> _ASSIGNMENT_
According to the market commentary below, to what level did China's official Purchasing Managers' Index rise in July?

> _EXERCISE PASSAGE_
——————

You have to be a careful reader to keep up with the Federal Reserve these days. Last week, the Fed re-characterized the pace of economic growth in the United States from ‘moderate’ to ‘modest.’ According to Wall Street Journal blog, Real Time Economics, “economic data show that ‘modest’ is a touch weaker than ‘moderate.’” No matter how you parse the difference, it was enough to prevent the Fed from beginning to normalize monetary policy by cutting back on bond buying.
The Fed indicated that labor market concerns were a key reason for continuing quantitative easing (QE) at current levels. Investors at home and in emerging markets appeared to think that employment concerns and less robust economic growth in the United States were okay, as long as quantitative easing continued. Major U.S. stock markets finished the week higher, while stocks in commodity-driven emerging countries, and those with significant current account deficits, also moved higher, in general.
Americans looking for good-paying jobs may be less enthusiastic about the reasons for the Fed’s constrained outlook. According to The Daily Ticker, a recent analysis found that almost two-thirds of the jobs created during the first half of 2013 were in the lowest paying sectors of the economy, and provide income of about $15.80 an hour, on average. When you multiply that hourly rate by 2,080 (the number of hours in fifty-two 40-hour work weeks), it comes out to about $32,000 a year. That may help explain why the median household income in the United States has fallen from about $54,500 in June 2009 (the start of the current economic recovery) to about $52,098 in June 2013.
Here’s another interesting difference to ponder as you think about the near future — a future in which many expect China to be an important growth engine. Last week, that country’s manufacturing purchasing indexes were released. The official Purchasing Managers’ Index (PMI), which includes bigger firms, rose to 50.3 in July from 50.1 in June. Any reading above 50 indicates expansion. The unofficial index, compiled by Markit and HSBC index, which tracks smaller firms, fell to 47.7 from 48.2 for the same period. Any reading below 50 indicates contraction.
Standard & Poor’s 500 (Domestic Stocks)
10-year Treasury Note (Yield Only)
Gold (per ounce)
DJ-UBS Commodity Index
DJ Equity All REIT TR Index
Notes: S&P 500, Gold, DJ-UBS Commodity Index returns exclude reinvested dividends (gold does not pay a dividend) and the three-, five-, and 10-year returns are annualized; the DJ Equity All REIT TR Index does include reinvested dividends and the three-, five-, and 10-year returns are annualized; and the 10-year Treasury Note is simply the yield at the close of the day on each of the historical time periods.

——————

> _EXTRACTED RECORDS_
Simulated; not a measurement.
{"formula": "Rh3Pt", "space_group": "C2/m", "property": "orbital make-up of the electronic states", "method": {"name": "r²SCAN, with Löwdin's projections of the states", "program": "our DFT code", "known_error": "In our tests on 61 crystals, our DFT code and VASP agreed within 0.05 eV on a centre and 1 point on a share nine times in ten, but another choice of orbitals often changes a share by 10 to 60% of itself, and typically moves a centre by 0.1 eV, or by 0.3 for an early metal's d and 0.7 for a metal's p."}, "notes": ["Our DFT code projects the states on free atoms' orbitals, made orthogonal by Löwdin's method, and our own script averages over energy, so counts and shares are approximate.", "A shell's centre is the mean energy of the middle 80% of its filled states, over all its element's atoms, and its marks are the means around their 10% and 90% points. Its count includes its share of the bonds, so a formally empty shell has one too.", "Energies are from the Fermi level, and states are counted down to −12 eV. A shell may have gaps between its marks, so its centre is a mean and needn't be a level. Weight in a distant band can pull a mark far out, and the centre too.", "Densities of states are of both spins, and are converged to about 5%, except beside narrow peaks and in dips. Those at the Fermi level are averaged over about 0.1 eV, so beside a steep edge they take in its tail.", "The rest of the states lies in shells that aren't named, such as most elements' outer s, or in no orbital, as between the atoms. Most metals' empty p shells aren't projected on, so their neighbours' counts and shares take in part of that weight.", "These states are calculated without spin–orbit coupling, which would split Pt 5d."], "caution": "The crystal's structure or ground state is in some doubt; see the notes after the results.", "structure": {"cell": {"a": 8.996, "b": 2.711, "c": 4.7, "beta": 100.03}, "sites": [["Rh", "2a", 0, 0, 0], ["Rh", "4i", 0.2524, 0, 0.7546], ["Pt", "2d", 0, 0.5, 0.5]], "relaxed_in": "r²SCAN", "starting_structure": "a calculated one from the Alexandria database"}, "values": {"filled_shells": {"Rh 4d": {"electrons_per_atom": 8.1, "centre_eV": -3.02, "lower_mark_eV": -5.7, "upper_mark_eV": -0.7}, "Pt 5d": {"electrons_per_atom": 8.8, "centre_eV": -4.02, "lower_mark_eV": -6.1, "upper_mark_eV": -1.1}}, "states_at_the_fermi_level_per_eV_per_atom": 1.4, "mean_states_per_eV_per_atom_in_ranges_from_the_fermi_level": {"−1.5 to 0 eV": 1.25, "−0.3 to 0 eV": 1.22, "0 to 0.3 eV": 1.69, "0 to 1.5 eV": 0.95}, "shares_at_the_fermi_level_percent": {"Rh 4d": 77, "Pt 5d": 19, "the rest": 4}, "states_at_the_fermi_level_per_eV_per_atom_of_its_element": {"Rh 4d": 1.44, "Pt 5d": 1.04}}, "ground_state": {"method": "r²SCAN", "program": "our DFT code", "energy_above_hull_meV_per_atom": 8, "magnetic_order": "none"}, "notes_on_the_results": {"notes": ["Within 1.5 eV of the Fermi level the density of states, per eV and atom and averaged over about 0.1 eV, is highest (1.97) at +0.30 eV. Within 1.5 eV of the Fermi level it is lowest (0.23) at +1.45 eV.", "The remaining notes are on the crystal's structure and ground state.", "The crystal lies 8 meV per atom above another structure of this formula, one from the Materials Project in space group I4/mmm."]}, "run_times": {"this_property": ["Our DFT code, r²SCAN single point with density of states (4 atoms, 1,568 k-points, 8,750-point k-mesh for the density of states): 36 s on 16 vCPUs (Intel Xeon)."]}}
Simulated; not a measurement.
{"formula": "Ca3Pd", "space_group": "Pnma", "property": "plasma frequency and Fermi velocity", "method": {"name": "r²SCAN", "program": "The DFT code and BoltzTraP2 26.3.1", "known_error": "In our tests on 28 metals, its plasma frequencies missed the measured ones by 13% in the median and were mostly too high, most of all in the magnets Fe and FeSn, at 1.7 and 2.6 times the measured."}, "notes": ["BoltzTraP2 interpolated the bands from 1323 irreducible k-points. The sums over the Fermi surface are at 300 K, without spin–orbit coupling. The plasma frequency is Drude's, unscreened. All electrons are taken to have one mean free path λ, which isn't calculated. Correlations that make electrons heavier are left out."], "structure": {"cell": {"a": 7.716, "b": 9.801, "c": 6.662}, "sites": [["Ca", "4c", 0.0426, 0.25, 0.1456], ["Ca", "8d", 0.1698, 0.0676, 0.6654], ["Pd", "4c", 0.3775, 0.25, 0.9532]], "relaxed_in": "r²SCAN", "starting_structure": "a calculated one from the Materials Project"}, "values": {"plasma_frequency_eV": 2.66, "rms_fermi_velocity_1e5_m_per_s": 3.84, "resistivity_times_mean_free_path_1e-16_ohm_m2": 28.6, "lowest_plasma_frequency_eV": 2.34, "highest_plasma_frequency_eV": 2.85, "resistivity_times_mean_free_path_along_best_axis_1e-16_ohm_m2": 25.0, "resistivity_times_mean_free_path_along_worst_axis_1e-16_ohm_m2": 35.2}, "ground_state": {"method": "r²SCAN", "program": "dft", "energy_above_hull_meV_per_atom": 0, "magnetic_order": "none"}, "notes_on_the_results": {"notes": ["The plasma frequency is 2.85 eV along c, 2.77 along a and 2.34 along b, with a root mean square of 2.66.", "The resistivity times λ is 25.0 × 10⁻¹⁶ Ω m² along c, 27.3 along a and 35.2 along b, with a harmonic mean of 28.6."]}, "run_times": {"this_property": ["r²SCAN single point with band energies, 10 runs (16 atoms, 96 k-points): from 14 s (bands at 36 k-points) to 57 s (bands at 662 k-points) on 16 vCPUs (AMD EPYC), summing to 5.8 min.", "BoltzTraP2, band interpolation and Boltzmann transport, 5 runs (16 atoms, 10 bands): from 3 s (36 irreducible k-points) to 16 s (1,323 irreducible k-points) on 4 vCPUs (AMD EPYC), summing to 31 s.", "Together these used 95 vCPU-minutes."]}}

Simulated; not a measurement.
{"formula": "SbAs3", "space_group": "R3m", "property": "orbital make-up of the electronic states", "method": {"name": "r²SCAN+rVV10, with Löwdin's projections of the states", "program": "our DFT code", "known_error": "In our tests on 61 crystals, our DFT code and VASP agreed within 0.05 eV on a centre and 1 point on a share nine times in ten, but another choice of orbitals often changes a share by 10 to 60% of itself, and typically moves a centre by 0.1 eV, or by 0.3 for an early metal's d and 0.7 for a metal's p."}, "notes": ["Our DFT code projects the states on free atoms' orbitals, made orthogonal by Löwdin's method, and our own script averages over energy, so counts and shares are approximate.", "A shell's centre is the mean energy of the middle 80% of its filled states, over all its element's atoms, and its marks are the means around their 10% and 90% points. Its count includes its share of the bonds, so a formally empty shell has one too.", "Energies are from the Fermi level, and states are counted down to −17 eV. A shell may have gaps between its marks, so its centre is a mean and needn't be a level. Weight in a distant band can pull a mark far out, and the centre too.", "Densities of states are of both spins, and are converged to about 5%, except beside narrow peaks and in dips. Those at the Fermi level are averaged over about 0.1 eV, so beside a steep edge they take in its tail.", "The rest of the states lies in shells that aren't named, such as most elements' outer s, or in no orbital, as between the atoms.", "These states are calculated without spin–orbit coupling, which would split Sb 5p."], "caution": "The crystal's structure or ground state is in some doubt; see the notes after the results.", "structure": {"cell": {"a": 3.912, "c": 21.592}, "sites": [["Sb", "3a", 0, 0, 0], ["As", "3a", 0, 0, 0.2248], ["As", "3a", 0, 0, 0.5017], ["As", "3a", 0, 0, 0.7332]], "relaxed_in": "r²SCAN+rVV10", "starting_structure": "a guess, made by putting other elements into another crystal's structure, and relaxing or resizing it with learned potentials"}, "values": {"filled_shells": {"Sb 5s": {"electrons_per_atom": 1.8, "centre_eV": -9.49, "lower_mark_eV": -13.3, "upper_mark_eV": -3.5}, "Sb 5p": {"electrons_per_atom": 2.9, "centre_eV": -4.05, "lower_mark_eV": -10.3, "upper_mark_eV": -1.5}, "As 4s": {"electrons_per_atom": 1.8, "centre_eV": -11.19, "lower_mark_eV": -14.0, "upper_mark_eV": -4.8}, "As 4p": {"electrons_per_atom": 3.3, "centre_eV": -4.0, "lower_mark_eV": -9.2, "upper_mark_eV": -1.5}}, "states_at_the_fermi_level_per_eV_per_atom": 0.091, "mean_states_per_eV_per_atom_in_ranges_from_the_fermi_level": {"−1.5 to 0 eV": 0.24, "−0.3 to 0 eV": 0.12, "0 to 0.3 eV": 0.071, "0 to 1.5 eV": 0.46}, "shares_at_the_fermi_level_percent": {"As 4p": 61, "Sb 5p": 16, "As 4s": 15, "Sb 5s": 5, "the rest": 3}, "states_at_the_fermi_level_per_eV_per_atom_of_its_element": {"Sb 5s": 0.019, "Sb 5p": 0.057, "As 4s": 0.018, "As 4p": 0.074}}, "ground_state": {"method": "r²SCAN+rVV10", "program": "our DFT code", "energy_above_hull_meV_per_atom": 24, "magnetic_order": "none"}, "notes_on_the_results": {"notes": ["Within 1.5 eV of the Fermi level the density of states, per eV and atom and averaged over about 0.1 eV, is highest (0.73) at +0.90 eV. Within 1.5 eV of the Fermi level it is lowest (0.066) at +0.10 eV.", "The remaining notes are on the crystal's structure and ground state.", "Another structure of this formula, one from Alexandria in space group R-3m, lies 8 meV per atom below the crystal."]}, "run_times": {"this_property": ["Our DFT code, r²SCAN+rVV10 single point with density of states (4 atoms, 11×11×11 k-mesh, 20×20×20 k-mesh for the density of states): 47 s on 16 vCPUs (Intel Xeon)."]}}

——————

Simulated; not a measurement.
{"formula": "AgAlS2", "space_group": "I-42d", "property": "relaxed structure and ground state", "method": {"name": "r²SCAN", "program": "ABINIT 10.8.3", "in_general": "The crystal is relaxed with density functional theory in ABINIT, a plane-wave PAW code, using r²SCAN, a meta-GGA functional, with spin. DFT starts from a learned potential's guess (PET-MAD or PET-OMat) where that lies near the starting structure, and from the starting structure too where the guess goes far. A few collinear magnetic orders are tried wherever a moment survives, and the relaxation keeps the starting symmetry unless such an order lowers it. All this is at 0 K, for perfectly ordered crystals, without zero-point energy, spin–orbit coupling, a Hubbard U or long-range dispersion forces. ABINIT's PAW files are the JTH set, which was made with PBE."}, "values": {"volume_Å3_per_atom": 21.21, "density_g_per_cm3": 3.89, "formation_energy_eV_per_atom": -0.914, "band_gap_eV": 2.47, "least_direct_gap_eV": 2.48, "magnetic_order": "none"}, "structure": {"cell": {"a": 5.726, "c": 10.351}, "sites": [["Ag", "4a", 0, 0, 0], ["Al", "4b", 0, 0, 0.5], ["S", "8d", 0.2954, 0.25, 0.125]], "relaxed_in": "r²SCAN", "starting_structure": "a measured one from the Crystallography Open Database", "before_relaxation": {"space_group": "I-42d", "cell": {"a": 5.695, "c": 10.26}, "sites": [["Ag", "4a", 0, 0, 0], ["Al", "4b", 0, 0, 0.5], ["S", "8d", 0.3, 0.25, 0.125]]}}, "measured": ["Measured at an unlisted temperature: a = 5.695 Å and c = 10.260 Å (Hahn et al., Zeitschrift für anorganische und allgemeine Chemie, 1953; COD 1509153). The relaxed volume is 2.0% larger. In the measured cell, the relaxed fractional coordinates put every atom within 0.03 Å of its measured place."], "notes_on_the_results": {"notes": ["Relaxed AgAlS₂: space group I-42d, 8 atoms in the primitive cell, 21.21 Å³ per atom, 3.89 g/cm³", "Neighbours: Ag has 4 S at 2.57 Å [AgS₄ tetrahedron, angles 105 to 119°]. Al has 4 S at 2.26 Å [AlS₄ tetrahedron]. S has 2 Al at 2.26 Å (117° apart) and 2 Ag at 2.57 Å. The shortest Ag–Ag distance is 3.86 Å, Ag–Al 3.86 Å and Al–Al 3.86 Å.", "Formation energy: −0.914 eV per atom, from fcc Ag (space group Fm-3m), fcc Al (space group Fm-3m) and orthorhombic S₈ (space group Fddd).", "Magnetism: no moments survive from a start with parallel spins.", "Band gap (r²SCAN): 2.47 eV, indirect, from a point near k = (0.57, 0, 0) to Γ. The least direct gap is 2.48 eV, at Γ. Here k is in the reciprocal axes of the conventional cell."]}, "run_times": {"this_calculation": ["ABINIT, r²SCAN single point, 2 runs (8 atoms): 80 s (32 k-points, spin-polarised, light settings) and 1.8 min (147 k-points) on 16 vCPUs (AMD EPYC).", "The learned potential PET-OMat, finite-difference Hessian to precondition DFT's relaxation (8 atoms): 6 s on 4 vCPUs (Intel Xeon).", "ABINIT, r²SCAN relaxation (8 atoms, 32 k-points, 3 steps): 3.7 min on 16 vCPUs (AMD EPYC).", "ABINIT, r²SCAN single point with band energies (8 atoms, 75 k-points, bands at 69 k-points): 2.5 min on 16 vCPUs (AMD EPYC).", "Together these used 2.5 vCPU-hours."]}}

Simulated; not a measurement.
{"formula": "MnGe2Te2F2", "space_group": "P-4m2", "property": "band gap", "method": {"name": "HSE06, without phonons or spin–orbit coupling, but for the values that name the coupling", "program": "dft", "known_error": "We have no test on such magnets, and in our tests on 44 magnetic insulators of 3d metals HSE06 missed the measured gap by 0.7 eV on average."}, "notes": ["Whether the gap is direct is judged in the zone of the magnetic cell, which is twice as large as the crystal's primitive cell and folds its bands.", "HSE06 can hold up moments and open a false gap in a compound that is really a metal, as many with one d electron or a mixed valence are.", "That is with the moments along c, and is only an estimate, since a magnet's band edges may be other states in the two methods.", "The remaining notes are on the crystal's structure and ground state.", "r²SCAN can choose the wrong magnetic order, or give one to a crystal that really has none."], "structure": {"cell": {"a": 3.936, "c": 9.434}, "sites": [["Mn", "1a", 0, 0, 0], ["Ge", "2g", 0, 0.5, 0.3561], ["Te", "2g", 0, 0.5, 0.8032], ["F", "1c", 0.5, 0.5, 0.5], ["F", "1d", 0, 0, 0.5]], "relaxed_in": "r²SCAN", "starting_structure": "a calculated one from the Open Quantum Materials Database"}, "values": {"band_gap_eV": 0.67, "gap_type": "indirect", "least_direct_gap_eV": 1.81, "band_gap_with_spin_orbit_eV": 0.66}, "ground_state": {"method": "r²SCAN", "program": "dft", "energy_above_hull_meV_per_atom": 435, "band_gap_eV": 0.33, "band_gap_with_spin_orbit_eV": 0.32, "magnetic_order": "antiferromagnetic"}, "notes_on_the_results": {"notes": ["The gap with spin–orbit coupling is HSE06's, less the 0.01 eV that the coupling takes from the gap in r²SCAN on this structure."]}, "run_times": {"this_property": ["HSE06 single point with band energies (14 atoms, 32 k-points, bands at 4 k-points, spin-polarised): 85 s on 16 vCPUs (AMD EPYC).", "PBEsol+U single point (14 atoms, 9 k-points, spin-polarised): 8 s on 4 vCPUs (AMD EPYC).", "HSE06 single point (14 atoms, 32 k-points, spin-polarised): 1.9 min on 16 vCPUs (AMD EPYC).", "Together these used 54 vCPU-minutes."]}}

——————

> _SOLUTION_
It rose to 50.3 in July, up from 50.1 in June.